- **Document text**
-----
In the current study, the researchers were unable to conduct random group assignments because of the restrictions imposed by the sampled school. This represented a significant limitation of the study, as random assignment was an essential component of the research design. However, the researchers had no choice but to use intact groups. The school had previously formed groups in 10th grade based on the annual exam results of 9th grade. There were five sections (A–E) in 10th grade, each consisting of 40 students. The first two sections (A and B) were selected for the study, and a coin toss was used to determine the experimental group. The intervention was designed to address the standards, benchmarks, and student learning outcomes specified in the 2006 National Curriculum for 10th-grade chemistry. The course was divided into four main units, each addressing the key concepts of 10th-grade chemistry. The units covered were chemical equilibrium, acids, bases, and salts, organic chemistry, analytical chemistry, and chemical industries.
The
Table 1 shows the matching-only pre-test-post-test control group design. In
Table 1, M means that the subjects in each group have been matched (on certain variables) but not randomly assigned to the groups.
The qualitative dimension of the study was the conduct of focus group interviews with the students of the experimental group. Data were analyzed through content analysis. Prior to conducting the study, the researchers were granted permission from an official source for this research.
7. Measures
7.1. Students’ Adaptive Learning Engagement in Science (SALES)
Students’ Adaptive Learning Engagement in Science is an assessment tool was used to address for evaluating secondary school students’ motivation to learn chemistry. This tool consists of four scales: learning-goal orientation, task value, self-efficacy, and self-regulation, each comprising 8 items (totaling 32 items). Respondents rate each item on a five-point Likert scale ranging from “Strongly Disagree” to “Strongly Agree”. The present study finds all of these scales relevant to the context and believes that SALES provides the researchers and sample teachers with valuable data about the characteristics of students’ motivation levels in chemistry lessons. The researchers obtained permission from the authors to use this scale to assess students’ beliefs about their motivation to learn chemistry.
-----
- **Problem description**
Using the study text on 10th-grade chemistry, answer these:
(a) How was the experimental group picked from sections A and B?
(b) With which students were the focus group interviews held?
(c) What four scales make up the SALES tool?
-----
Simulation summary

## gas-phase ion-pair formation e⁻ + Nb(OEt)4 → Nb(OEt)3⁺ + OEt⁻ + e⁻
PBE0-D3(BJ)//ωB97X-D3(BJ) results
remark: not checked against measurements
thermochemical threshold energy at 0 K: 7.76 eV

## gas-phase ion-pair formation e⁻ + CuF(vtms) → Cu(vtms)⁺ (rearranged) + F⁻ + e⁻, vtms: vinyltrimethylsilane
B2GP-PLYP-D3(BJ)//ωB97X-D3(BJ) results
remark: not checked against measurements
thermochemical threshold energy at 0 K: 7.90 eV

## gas-phase dissociative ionization e⁻ + ZrCpH2 → ZrH2 + Cp⁺ + 2 e⁻
r²SCAN-D4//ωB97X-D3(BJ) results
remark: not checked against measurements
thermochemical threshold energy at 0 K: 12.65 eV

## the gas-phase dissociative ionization e⁻ + TaO(OH) → TaO + OH⁺ + 2 e⁻
ωB97M-V//ωB97X-D3(BJ) results
remark: not checked against measurements; spin-contaminated
thermochemical threshold energy at 0 K: 17.97 eV

## the gas-phase dissociative ionization e⁻ + YCl3(OH2) → YCl2(OH2)⁺ + Cl + 2 e⁻
CCSD(T)//ωB97X-D3(BJ) results
remark: not checked against measurements
thermochemical threshold energy at 0 K: 11.30 eV

## gas-phase dissociative ionization e⁻ + AlMe2(tBu) → AlMe(tBu)⁺ + CH3 + 2 e⁻
PBE0-D3(BJ)//ωB97X-D3(BJ) results
remark: not checked against measurements
thermochemical threshold energy at 0 K: 9.39 eV

## Ir(NH2)⁻ formation by electron attachment to gas-phase IrF(NH2) with loss of a neutral fluorine atom
ωB97M-V//ωB97X-D3(BJ) results
remark: not checked against measurements; a ground state's spin is unsure
thermochemical threshold energy at 0 K: 3.80 eV

## the gas-phase dissociative electron attachment e⁻ + AlMe(OH) → AlMe + OH⁻
B2GP-PLYP-D3(BJ)//ωB97X-D3(BJ) results
remark: not checked against measurements
thermochemical threshold energy at 0 K: 2.26 eV

## gas-phase dissociative electron attachment e⁻ + WCp(CO)2(NO) → WCp(CO)(NO)⁻ + CO
ωB97M-V//ωB97X-D3(BJ) results
remark: not checked against measurements; far from the other functionals
thermochemical threshold energy at 0 K: 0.88 eV

## gas-phase dissociative ionization e⁻ + AlCl(NMe2) → Al(NMe2) + Cl⁺ + 2 e⁻
r²SCAN-D4//ωB97X-D3(BJ) results
remark: not checked against measurements
thermochemical threshold energy at 0 K: 16.66 eV

## the gas-phase dissociative ionization e⁻ + LaCl2(OiPr) → LaCl2 + OiPr⁺ (rearranged) + 2 e⁻
r²SCAN-D4//ωB97X-D3(BJ) results
remark: not checked against measurements
thermochemical threshold energy at 0 K: 10.50 eV

## gas-phase ion-pair formation e⁻ + MeNHNH2 → NH2NHCH2⁺ + H⁻ + e⁻, parent molecule: methylhydrazine
B2GP-PLYP-D3(BJ)//ωB97X-D3(BJ) results
remark: not checked against measurements
thermochemical threshold energy at 0 K: 9.25 eV

## electron-impact dissociative attachment of TeI3 gas forming TeI2 and I⁻
PBE0-D3(BJ)//ωB97X-D3(BJ) results
remark: not checked against measurements
thermochemical threshold energy at 0 K: -2.15 eV

## gas-phase dissociative ionization e⁻ + TiCl(OEt) → TiCl⁺ + OEt + 2 e⁻
PBE0-D3(BJ)//ωB97X-D3(BJ) results
remark: not checked against measurements; a structure keeps a stray imaginary mode
thermochemical threshold energy at 0 K: 11.67 eV

## gas-phase ion-pair dissociation e⁻ + SiF2Cl → SiF2⁺ + Cl⁻ + e⁻
r²SCAN-D4//ωB97X-D3(BJ) results
remark: not checked against measurements
thermochemical threshold energy at 0 K: 9.86 eV

## gas-phase dissociative electron attachment e⁻ + AsH2(OtBu) → AsH2⁻ + OtBu
B2GP-PLYP-D3(BJ)//ωB97X-D3(BJ) results
remark: not checked against measurements
thermochemical threshold energy at 0 K: 1.72 eV

## gas-phase dissociative ionization e⁻ + TiCl3(NHtBu) → TiCl2(NHtBu)⁺ (rearranged) + Cl + 2 e⁻
PBE0-D3(BJ)//ωB97X-D3(BJ) results
remark: not checked against measurements
thermochemical threshold energy at 0 K: 11.41 eV

## gas-phase dissociative electron attachment e⁻ + NHiPr → MeCH=NH + CH3⁻, parent molecule: isopropylaminyl radical
CCSD(T)//ωB97X-D3(BJ) results
remark: not checked against measurements
thermochemical threshold energy at 0 K: 0.61 eV

## electron-impact dissociative attachment of CS2 gas forming CS and S⁻
PBE0-D3(BJ)//ωB97X-D3(BJ) results
remark: not checked against measurements
thermochemical threshold energy at 0 K: 2.86 eV

## Al⁻ + NH2 channel in DEA to Al(NH2) in the gas phase
B2GP-PLYP-D3(BJ)//ωB97X-D3(BJ) results
remark: not checked against measurements
thermochemical threshold energy at 0 K: 4.02 eV

## gas-phase ion-pair production with cation rearrangement (e⁻ + ZnCl(O2CH) → ZnCl⁻ + O2CH⁺ + e⁻)
r²SCAN-D4//ωB97X-D3(BJ) results
remark: not checked against measurements
thermochemical threshold energy at 0 K: 9.86 eV

## gas-phase electron-impact dissociative ionization RhCl3 + e⁻ → Cl⁺ + RhCl2 + 2e⁻
CCSD(T)//ωB97X-D3(BJ) results
remark: not checked against measurements; a ground state's spin is unsure
thermochemical threshold energy at 0 K: 14.97 eV

## gas-phase dissociative electron attachment e⁻ + GeMe2I → GeMeI + CH3⁻
CCSD(T)//ωB97X-D3(BJ) results
remark: not checked against measurements
thermochemical threshold energy at 0 K: 1.69 eV

## gas-phase dissociative electron attachment e⁻ + FeCpH(CO)2 → FeCp(CO)2⁻ + H
ωB97M-V//ωB97X-D3(BJ) results
remark: not checked against measurements; the double hybrid and the other functionals disagree
thermochemical threshold energy at 0 K: 1.58 eV

## gas-phase ion-pair formation e⁻ + Zn(OSiMe3) → Zn⁺ + OSiMe3⁻ + e⁻
ωB97M-V//ωB97X-D3(BJ) results
remark: not checked against measurements
thermochemical threshold energy at 0 K: 8.48 eV

## the gas-phase dissociative ionization e⁻ + Hf(OMe)3(SMe) → Hf(OMe)3 + SMe⁺ + 2 e⁻
ωB97M-V//ωB97X-D3(BJ) results
remark: not checked against measurements
thermochemical threshold energy at 0 K: 13.09 eV

## the gas-phase dissociative ionization e⁻ + GeF(OH) → Ge(OH)⁺ + F + 2 e⁻
B2GP-PLYP-D3(BJ)//ωB97X-D3(BJ) results
remark: not checked against measurements
thermochemical threshold energy at 0 K: 12.47 eV

## gas-phase electron-impact dissociative ionization CClBr3 + e⁻ → Cl⁺ + CBr3 + 2e⁻
CCSD(T)//ωB97X-D3(BJ) results
thermochemical threshold energy at 0 K: 15.79 eV

## gas-phase ion-pair dissociation e⁻ + TaF4(NCO) → TaF3(NCO)⁺ + F⁻ + e⁻
B2GP-PLYP-D3(BJ)//ωB97X-D3(BJ) results
remark: not checked against measurements
thermochemical threshold energy at 0 K: 9.71 eV

## gas-phase electron-impact dissociative ionization ZnClI + e⁻ → Cl⁺ + ZnI + 2e⁻
CCSD(T)//ωB97X-D3(BJ) results
remark: not checked against measurements
thermochemical threshold energy at 0 K: 17.29 eV

## Ru(CO)(N2)⁺ + CO + 2e⁻ channel in electron ionization of gas-phase Ru(CO)2(N2)
ωB97M-V//ωB97X-D3(BJ) results
remark: not checked against measurements; unsure, as CCSD(T) disagrees
thermochemical threshold energy at 0 K: 8.79 eV

## SbBr2⁻ formation by electron attachment to gas-phase SbHBr2 with loss of a neutral hydrogen atom
CCSD(T)//ωB97X-D3(BJ) results
remark: not checked against measurements; a ground state's spin is unsure
thermochemical threshold energy at 0 K: 0.58 eV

Simulation summary

amorphous InGaZnO4 cooled from the melt at 270 K/ps, Zn atom (bonded to 4 O and 1 H; to 4 O without the defect; 2.02 Å from the defect) at interstitial H (charge -1; as H on metal; nearest metals Zn at 1.6 Å, Zn at 2.0 Å, In at 2.7 Å, Ga at 2.8 Å and Zn at 3.1 Å) by LAK on r2SCAN geometries (remark: such values missed their lab check; a learned potential made the glass; usually not the lowest form at this charge; includes a lasting rearrangement of the glass) → C_Q (e²qQ/h) of ⁶⁷Zn -31.8 MHz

According to RPBE//rev-vdW-DF2, the reaction MoCp(CO)2(NO)* → Mo(CO)2(NO)* + (Cp)* on Mo(110) precovered with 1.1 (Cp) per nm² (periodic surface cell of 1.75 square nanometres) (remark: DFT didn't follow the whole path) has an apparent activation barrier, referenced to the gas-phase reactant of -0.53 eV.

According to HSE06, monoclinic Ti₂RuSi₂ (C2/m) has an average DOS within approximately ±0.4 eV of the Fermi level of 0.501 states/eV per atom.

At the r2SCAN level, trigonal ordered In₀.₇₅Al₀.₂₅P (P3m1) shows a computed band gap of 1.53 eV. Measurements on In0.75Al0.25P (alloy, P63mc) find a band gap of 2.05 eV (nanostructure, 300 K, cathodoluminescence).

According to r2SCAN, tetragonal SrCd₂Ga₂ (I4/mmm) has an average DOS within approximately ±0.2 eV of the Fermi level of 0.350 states/eV per atom, a ħω_p (directional average) of 5.627 eV, an intraband plasma frequency ω_p (E ∥ ab) of 5.076 eV, an intraband plasma frequency ω_p (E ∥ c) of 6.593 eV, a ⟨ρλ⟩ (orientational average) of 14.99 10⁻¹⁶ Ω m² and an in-plane ρλ product of 17.82 10⁻¹⁶ Ω m².

According to PBEsol, cinnabar-type CdTe has a mean atomic volume of 30.4 Å3/atom. As measured, CdTe (F-43m) has a volume of 34.01 Å³/atom (diffraction).

At the PBEsol+SOC level, Ti3NbPd2 (P4/mmm) shows an average DOS within approximately ±0.2 eV of the Fermi level of 1.236 states/eV per atom.

At the GAM level, monoclinic CaLuLiS₃ (C2/m) (remark: doubtful: it includes the strain energy of another functional's geometry) shows a formation energy from the elements of -1.55 eV per atom.

According to PBEsol, rhombohedral Ti₃NbC₂ (R3̄m) has an average DOS within approximately ±0.4 eV of the Fermi level of 0.673 states/eV per atom, a G_VRH of 53.67 GPa, a VRH Young's modulus of 145.1 GPa, a stiffness matrix element C11 of 332.5 GPa, a stiffness matrix element C12 of 103.5 GPa and a stiffness matrix element C13 of 87.81 GPa.

According to PET-MAD-S 1.6+D3(BJ) (machine-learned potential), rhombohedral Na₂PtBr₆ (R3̄) has an incompressibility of 19 GPa.

At the rVV10 level, rhombohedral LaH₂Br (R3̄m) (at p = 3 GPa) (remark: without LO-TO splitting) shows an ω_max(Γ) of 1138 cm⁻¹.

At the LDA level, tetragonal RuRh₂Pt (I4/mmm) shows an average DOS within approximately ±0.2 eV of the Fermi level of 1.134 states/eV per atom and an average v_F of 4.631 10⁵ m/s.

At the r2SCAN level, rhombohedral Cd₄PbS₅ (R3m) (in the Cd₄HgS₅ lattice) shows a computed band gap of 1.62 eV.

According to PET-MAD-S 1.6 (machine-learned potential), tetragonal SrAlGaGe₂ (I4̄m2) (remark: doubtful: it relaxed to a cell whose proportions differ from the given one's by over 8%) has a stiffness matrix element C44 of 5.08 GPa, a polycrystalline Poisson's ratio ν (Hill average) of 0.388, a longitudinal wave velocity of the polycrystalline aggregate of 3.597 km/s, a speed of sound (shear waves, polycrystal) of 1.538 km/s and an elastic Debye temperature θ_D of 183.9 K.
-----
- **Result of the exercise**
(a) By a coin toss.
(b) With the students of the experimental group.
(c) Learning-goal orientation, task value, self-efficacy, and self-regulation.